More than 50 years after their split, The Beatles, remain a cultural phenomenon. There’s a recent eight-hour documentary, Get Back, just last month a remastered version of Revolver was released to appropriate acclaim and then there’s the steady stream of books, articles, and videos written about the smallest details in their songs and lives. The bit I want to talk about is arguably one of the smallest details. It’s a single crashing chord lasting no more than 3 seconds that has perplexed musicians since its recording nearly 60 years ago. The John Lennon-penned song A Hard Day’s Night was chosen to open the album accompanying their first film. Their producer wanted a dramatic opening, so Lennon provided a chord played by the members of the band before they launch into the song.

Over the years many musicians have attempted to replicate the sound and discover what notes are being played and by whom. There are many competing theories and one book on the Beatles devotes 40 pages to discussing this single chord.

It’s a quest that smacks of pure maths – searching for knowledge, trying to describe the apparently indescribable, explaining wonder.

So, it’s entirely appropriate that the solution to the problem can be found with mathematics.

What’s really surprising though is that the mathematics has its roots in topics seemingly unconnected to analysing sound.
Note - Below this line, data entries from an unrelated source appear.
Relaxed structures from a DFT study of Ti(NMe2)4 adsorbed on bare Ti(0001)

They can include metastable forms and reference structures, such as a clean host or a free molecule. Learned potentials proposed many of the starting structures, and made any amorphous part.

A slab (C8H24N4Ti65, net moment 9.3 μB), relaxed in rev-vdW-DF2 with the first 32 atoms held:
101
Lattice="11.6682 0 0 -5.8341 10.1049 0 0 0 30.8884" pbc="T T F"
Ti 0 1.684 4.982
Ti 2.917 1.684 4.982
Ti 5.834 1.684 4.982
Ti 8.751 1.684 4.982
Ti -1.459 4.211 4.982
Ti 1.459 4.211 4.982
Ti 4.375 4.211 4.982
Ti 7.293 4.211 4.982
Ti -2.917 6.737 4.982
Ti 0 6.737 4.982
Ti 2.917 6.737 4.982
Ti 5.834 6.737 4.982
Ti -4.375 9.262 4.982
Ti -1.459 9.262 4.982
Ti 1.459 9.262 4.982
Ti 4.375 9.262 4.982
Ti 1.459 0.842 7.287
Ti 4.375 0.842 7.287
Ti 7.293 0.842 7.287
Ti 10.209 0.842 7.287
Ti 0 3.369 7.287
Ti 2.918 3.369 7.287
Ti 5.834 3.369 7.287
Ti 8.751 3.369 7.287
Ti -1.459 5.895 7.287
Ti 1.459 5.895 7.287
Ti 4.375 5.895 7.287
Ti 7.293 5.895 7.287
Ti -2.917 8.421 7.287
Ti 0 8.421 7.287
Ti 2.918 8.421 7.287
Ti 5.834 8.421 7.287
Ti 8.681 1.622 9.622
Ti 0.051 1.752 9.638
Ti -2.904 6.601 9.638
Ti 2.934 6.738 9.64
Ti -1.324 9.321 9.588
Ti -4.53 9.367 9.585
Ti 2.882 1.583 9.685
Ti 5.833 1.747 9.69
Ti -1.425 4.149 9.671
Ti 4.373 4.171 9.663
Ti 1.424 4.266 9.669
Ti 7.221 4.316 9.657
Ti -0.028 6.812 9.689
Ti 1.422 9.216 9.737
Ti 4.4 9.18 9.69
Ti 5.976 6.819 9.763
Ti -2.947 8.518 11.541
Ti 8.656 3.299 11.732
Ti 10.218 0.903 11.754
Ti 5.902 3.431 11.831
Ti 1.488 5.946 11.824
Ti 4.386 5.866 11.771
Ti 2.897 8.398 11.828
Ti 4.361 0.83 11.908
Ti 7.234 0.784 11.894
Ti 0.065 3.33 11.871
Ti 2.883 3.288 11.854
Ti -1.409 5.883 11.877
Ti -0.168 8.386 12.035
Ti 7.435 5.935 12.11
Ti 5.778 8.317 12.216
Ti 1.497 0.979 12.252
H -4.333 9.249 12.521
H 5.782 0.015 13.012
H -0.16 1.718 12.96
C -2.051 7.541 13.309
N -2.686 6.242 13.508
C 3.114 1.72 13.688
H 4.14 1.324 13.953
H -1.216 7.697 14.046
H 3.106 2.759 14.104
Ti -3.605 8.929 14.238
N 2.058 0.912 14.267
N 6.108 8.099 14.358
H 5.018 9.931 14.51
H 6.741 6.065 14.553
H 8.82 4.553 14.776
H -1.252 5.36 14.825
C -2.343 5.531 14.753
H 4.991 6.333 14.775
H 4.088 8.471 14.944
C 5.995 6.762 14.965
C 5.084 8.948 15.004
H 1.117 2.58 15.18
H -1.232 9.636 15.213
C 1.418 1.545 15.426
H -2.654 6.129 15.629
H 0.517 0.997 15.724
H 6.147 6.793 16.062
N -2.97 8.761 16.071
H 5.315 9.111 16.077
C -1.626 9.302 16.191
H 2.113 1.569 16.285
H -0.911 8.545 16.578
H 4.242 0.072 16.871
H -4.551 8.063 17.274
C -3.508 8.397 17.359
H -2.927 7.578 17.833
H -3.485 9.253 18.064

A slab (C8H24N4Ti65, net moment 2.4 μB), relaxed in vdW-DF2 with the first 32 atoms held:
101
Lattice="11.8977 0 0 -5.9488 10.3037 0 0 0 31.496" pbc="T T F"
Ti 0 1.717 5.08
Ti 2.975 1.717 5.08
Ti 5.949 1.717 5.08
Ti 8.924 1.717 5.08
Ti -1.487 4.294 5.08
Ti 1.487 4.294 5.08
Ti 4.461 4.294 5.08
Ti 7.436 4.294 5.08
Ti -2.975 6.869 5.08
Ti 0 6.869 5.08
Ti 2.975 6.869 5.08
Ti 5.949 6.869 5.08
Ti -4.461 9.445 5.08
Ti -1.487 9.445 5.08
Ti 1.487 9.445 5.08
Ti 4.461 9.445 5.08
Ti 1.487 0.859 7.43
Ti 4.461 0.859 7.43
Ti 7.436 0.859 7.43
Ti 10.41 0.859 7.43
Ti 0 3.435 7.43
Ti 2.975 3.435 7.43
Ti 5.949 3.435 7.43
Ti 8.924 3.435 7.43
Ti -1.487 6.011 7.43
Ti 1.487 6.011 7.43
Ti 4.461 6.011 7.43
Ti 7.436 6.011 7.43
Ti -2.975 8.586 7.43
Ti 0 8.586 7.43
Ti 2.975 8.586 7.43
Ti 5.949 8.586 7.43
Ti 8.85 1.651 9.797
Ti 0.04 1.777 9.814
Ti 4.46 4.248 9.844
Ti 7.378 4.396 9.828
Ti -2.962 6.762 9.849
Ti 2.982 6.859 9.829
Ti -4.609 9.548 9.776
Ti -1.373 9.481 9.8
Ti 2.934 1.623 9.901
Ti 5.95 1.755 9.887
Ti -1.462 4.246 9.877
Ti 1.468 4.336 9.858
Ti -0.011 6.919 9.87
Ti 6.079 6.952 9.948
Ti 1.453 9.405 9.915
Ti 4.496 9.357 9.879
Ti -3.048 8.705 11.85
Ti 10.41 0.914 11.972
Ti 8.823 3.337 11.956
Ti 6.029 3.499 12.043
Ti 4.474 5.974 12.001
Ti 2.97 8.552 12.049
Ti 7.402 0.794 12.124
Ti 0.073 3.391 12.09
Ti 2.96 3.376 12.099
Ti -1.437 6.026 12.123
Ti 1.505 6.047 12.06
Ti 4.452 0.842 12.151
Ti -0.13 8.555 12.22
Ti 7.553 6.011 12.317
Ti 1.571 1.026 12.53
Ti 5.872 8.419 12.499
H -4.471 9.447 12.847
H -0.159 1.735 13.16
H -0.033 10.3 13.23
C -2.191 7.685 13.631
N -2.782 6.336 13.766
C 3.216 1.746 14.041
H 4.199 1.31 14.321
H -1.376 7.828 14.366
H 3.228 2.771 14.451
N 2.098 0.966 14.592
Ti -3.726 9.147 14.624
N 6.169 8.338 14.737
H 5.098 10.191 14.894
H 8.975 4.622 15.022
C -2.474 5.618 15.041
H 6.793 6.304 14.991
H -1.391 5.51 15.183
H 5.065 6.575 15.242
H 4.152 8.761 15.328
C 6.063 7.001 15.4
C 5.146 9.22 15.387
H 1.181 2.66 15.511
H -1.067 9.636 15.691
C 1.456 1.628 15.759
H -2.87 6.175 15.898
H 0.549 1.102 16.051
N -2.956 8.996 16.441
H 6.23 7.074 16.483
H 5.375 9.38 16.451
H 2.144 1.64 16.613
C -1.544 9.365 16.637
H -0.968 8.533 17.072
H -1.446 10.227 17.314
H -4.666 8.527 17.597
C -3.601 8.719 17.726
H -3.156 7.84 18.22
H -3.495 9.568 18.419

The mathematical tool employed was developed in the early 1800s for studying the flow of heat within objects. This is a common feature of mathematics. Tools developed for one problem regularly find application in completely unrelated areas.

This tool is called the Fourier Transform. Joseph Fourier (1768 -- 1830) was a celebrated French mathematician – celebrated enough to be one of a number of scientists and engineers whose names are displayed on the Eiffel Tower. In his heat flow study, building on the work of others, he showed how to reduce everything to sines and cosines -- a topic taught in school and known to Indian mathematicians around 500CE. This is yet another example of one mathematical tool being used in a seemingly unrelated area -- who would have foreseen that the flow of heat could involve sines and cosines?

In our case, we can use the Fourier Transform to separate the Beatles’ opening chord into its constituent frequencies along with their volumes. Although the actual picture of the frequencies is messy there is enough clarity to find an answer which sounds convincingly close to the original recording when played.

But the Fourier transform can be used for much more. One version of it, the Discrete Fast Fourier Transform, is one of the most useful mathematical tools ever created and forms the backbone of many applications. For example, it transforms photos, video, and audio (in the form of JPEGs, MPEGs and MP3s) so that they can be compressed for easier transmission or storage.

The moral is that mathematicians cannot predict where their work will lead. The Indians of antiquity could never have thought that sines and cosines would be used to study the flow of heat. In turn Fourier could never have thought his heat flow work could be used to analyse the compositions of future musical megastars or create JPEGs.

The same will no doubt be true of mathematicians working today. Some will have particular applications in mind while some research an area purely because of its intrinsic interest and may even be unable to see any applications. But in both cases, history tells us we’ll see surprising applications that no one, not even the creators, predicted.

But none of this happens by accident. The mathematical sciences need proper funding. The government promised £300 million in extra funding for maths back in 2020. £176 million of that is yet to be delivered and recent government announcements suggest they will welch on their promise. If we are to unlock the surprising breakthroughs and crucial solutions to today’s policy challenges like climate change, energy supply and the cost of living the Chancellor ought to confirm the full funding at the earliest opportunity. Rishi Sunak recently revealed his favourite band are the Beatles. There’s no doubt he faces many hard days nights to put the economy back on a sound footing. But without funding maths and the science and technology it underpins that project will be doomed to fail.